However, on the one hand, relying too much on the problem, the meta-heuristic algorithms or heuristic rules are only effective in specific cases,17–19 and cannot adjust adaptively when there is a deviation between disturbance prediction and reality. In addition, even minor changes require a recalculation since the schemes have weak generalization ability. On the other hand, the single-objective scheduling is usually insufficient for real-world manufacturing that often requires the simultaneous performance of dual or more objectives, which has been studied in academia.20–22
Given the above issues, a robust pro-active for dual-objective scheduling scheme is proposed, where the repair time for unexpected machine breakdown is inserted into a disjunctive graph for reinforcement learning (IRDRL) to enhance the generalization adaptability of the scheduling scheme. The primary work of this paper is as follows. (1) A new practical mathematical model for dual-objective is established, considering the reality of machine wear and breakdown. (2) An adaptive robust pro-active scheduling is proposed by inserting the repair time into a disjunctive graph for reinforcement learning. (3) An online scheduling framework is developed to form the mapping relationship between the manufacturing environment and the optimal scheduling model. (4) Comparisons between IRDRL and other methods are carried out to prove the effectiveness and improvement of the proposed approach.

========================================

- Your task -
According to the passage on dual-objective scheduling, into what is the repair time for unexpected machine breakdown inserted?

- Dataset excerpt -

========================================

[-6.204, -0.002, -10.925], [-3.493, 5.57, -10.793], [-0.027, 5.618, -10.732], [-1.651, 2.779, -10.687], [-8.053, 2.82, -10.636], [-4.871, 2.772, -10.509], [-7.87, 4.663, -10.228], [-1.829, 4.609, -10.2], [-3.236, 1.86, -10.143], [-6.485, 1.845, -10.15], [-9.716, 2.073, -10.099], [-4.887, 4.518, -9.822], [-1.642, 4.696, -8.22], [-8.068, 4.717, -8.246], [-3.224, 1.842, -8.112], [0.001, 1.886, -8.128], [-6.494, 1.838, -8.119], [-4.869, 4.666, -7.923], [-8.088, 2.838, -7.564], [-4.86, 2.723, -7.489], [-1.627, 2.824, -7.542], [-0.0, 5.611, -7.592], [-3.205, 0.01, -7.449], [-6.52, 0.017, -7.432], [-6.496, -0.002, -5.474], [-8.103, 2.815, -5.565], [-3.223, -0.004, -5.485], [-4.859, 2.785, -5.505], [0.001, -0.004, -5.59], [-1.612, 2.811, -5.549], [-8.123, 4.667, -4.904], [0.004, 1.862, -4.933], [-4.858, 4.664, -4.913], [-6.495, 1.882, -4.903], [-1.597, 4.67, -4.906], [-3.225, 1.877, -4.904], [-8.097, 4.675, -2.929], [0.0, 1.87, -2.929], [-4.858, 4.675, -2.929], [-6.478, 1.87, -2.929], [-1.619, 4.675, -2.929], [-3.239, 1.87, -2.929], [-6.478, 0.0, -2.296], [-8.097, 2.805, -2.296], [-3.239, 0.0, -2.296], [-4.858, 2.805, -2.296], [0.0, 0.0, -2.296], [-1.619, 2.805, -2.296], [-6.478, 0.0, -0.316], [-8.097, 2.805, -0.316], [-3.239, 0.0, -0.316], [-4.858, 2.805, -0.316], [0.0, 0.0, -0.316], [-1.619, 2.805, -0.316], [-8.097, 4.675, 0.316], [0.0, 1.87, 0.316], [-4.858, 4.675, 0.316], [-6.478, 1.87, 0.316], [-1.619, 4.675, 0.316], [-3.239, 1.87, 0.316], [-8.097, 4.675, 2.296], [0.0, 1.87, 2.296], [-4.858, 4.675, 2.296], [-6.478, 1.87, 2.296], [-1.619, 4.675, 2.296], [-3.239, 1.87, 2.296], [-6.478, 0.0, 2.929], [-8.097, 2.805, 2.929], [-3.239, 0.0, 2.929], [-4.858, 2.805, 2.929], [0.0, 0.0, 2.929], [-1.619, 2.805, 2.929], [-6.475, -0.008, 4.909], [-8.099, 2.803, 4.904], [-3.246, -0.005, 4.913], [-4.86, 2.803, 4.901], [-0.003, -0.003, 4.908], [-1.625, 2.806, 4.904], [-8.099, 4.672, 5.529], [-0.005, 1.871, 5.519], [-4.861, 4.662, 5.545], [-6.477, 1.866, 5.517], [-1.623, 4.673, 5.535], [-3.244, 1.87, 5.524], [-6.48, 1.865, 7.49], [-0.009, 1.883, 7.493], [-3.248, 1.878, 7.499], [-8.101, 4.675, 7.509], [-1.623, 4.68, 7.518], [-4.867, 4.641, 7.53], [-9.716, 0.019, 8.113], [-3.254, 0.012, 8.111], [-8.095, 2.795, 8.122], [-6.479, 0.006, 8.117], [-1.629, 2.801, 8.135], [-4.871, 2.765, 8.178], [-8.088, 2.794, 10.088], [-9.704, 0.05, 10.096], [-3.281, 0.028, 10.082], [-6.467, 0.012, 10.097], [-1.633, 2.814, 10.115], [-4.893, 2.707, 10.166], [-1.626, 4.7, 10.676], [-4.874, 4.637, 10.678], [-8.084, 4.691, 10.7], [-0.002, 1.896, 10.816], [-6.545, 1.835, 10.894], [-3.231, 1.87, 10.872], [-1.881, 5.132, 12.965], [-8.129, 4.297, 13.003], [-4.692, 4.181, 12.992], [-9.519, 2.586, 13.113], [-2.696, 1.689, 13.273], [-6.89, 1.594, 13.386], [-9.732, 5.375, 14.007], [-5.373, 0.205, 14.121], [-1.464, 3.403, 14.75], [-6.312, 3.609, 14.747], [-8.693, 1.635, 15.267], [-3.815, 1.655, 15.378], [-2.849, 5.127, 15.97], [-7.717, 5.13, 15.999], [-4.457, 3.765, 16.337], [-9.317, 3.747, 16.337], [-6.87, 2.262, 16.758], [-2.034, 2.231, 16.864], [-5.303, 0.912, 17.225], [-0.428, 0.889, 17.166], [-6.287, 4.37, 17.875], [-1.416, 4.364, 17.866], [-8.71, 2.486, 18.41], [-3.855, 2.501, 18.455], [-7.725, 0.355, 19.115], [-2.871, 0.353, 19.108], [-4.457, 4.613, 19.505], [-9.3, 4.603, 19.483], [-6.883, 3.098, 19.946], [-2.018, 3.09, 19.957], [-5.303, 1.742, 20.349], [-0.418, 1.743, 20.323], [-6.283, 5.215, 20.992], [-1.411, 5.208, 20.946]]}}], "notes_on_the_results": {"notes": ["at electron barriers under 0.37 eV the Fermi level is inside r²SCAN's own conduction band, whose electrons may hold the barrier up", "the search could add or remove atoms at the chemical potentials given, as if from a reservoir, and the interface energy includes what that gained; had the two crystals been their only source, with pure elements left over, the same cells would give 1.84 J/m², or less if those elements reacted in turn"]}, "run_times": ["structure search with the learned potential PET-MAD, 2 runs (154 to 220 atoms): 754 to 943 s each on 16 vCPUs (AMD EPYC).", "r²SCAN relaxation in our DFT code, 2 runs (154 to 220 atoms): 344 to 698 s each on 16 vCPUs (Intel Xeon).", "r²SCAN single point in our DFT code (220 atoms): 1,192 s on 16 vCPUs (Intel Xeon).", "r²SCAN single point in our DFT code (154 atoms): 299 s on 16 vCPUs (Intel Xeon)."]}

========================================

- Answer to the problem -
A disjunctive graph for reinforcement learning.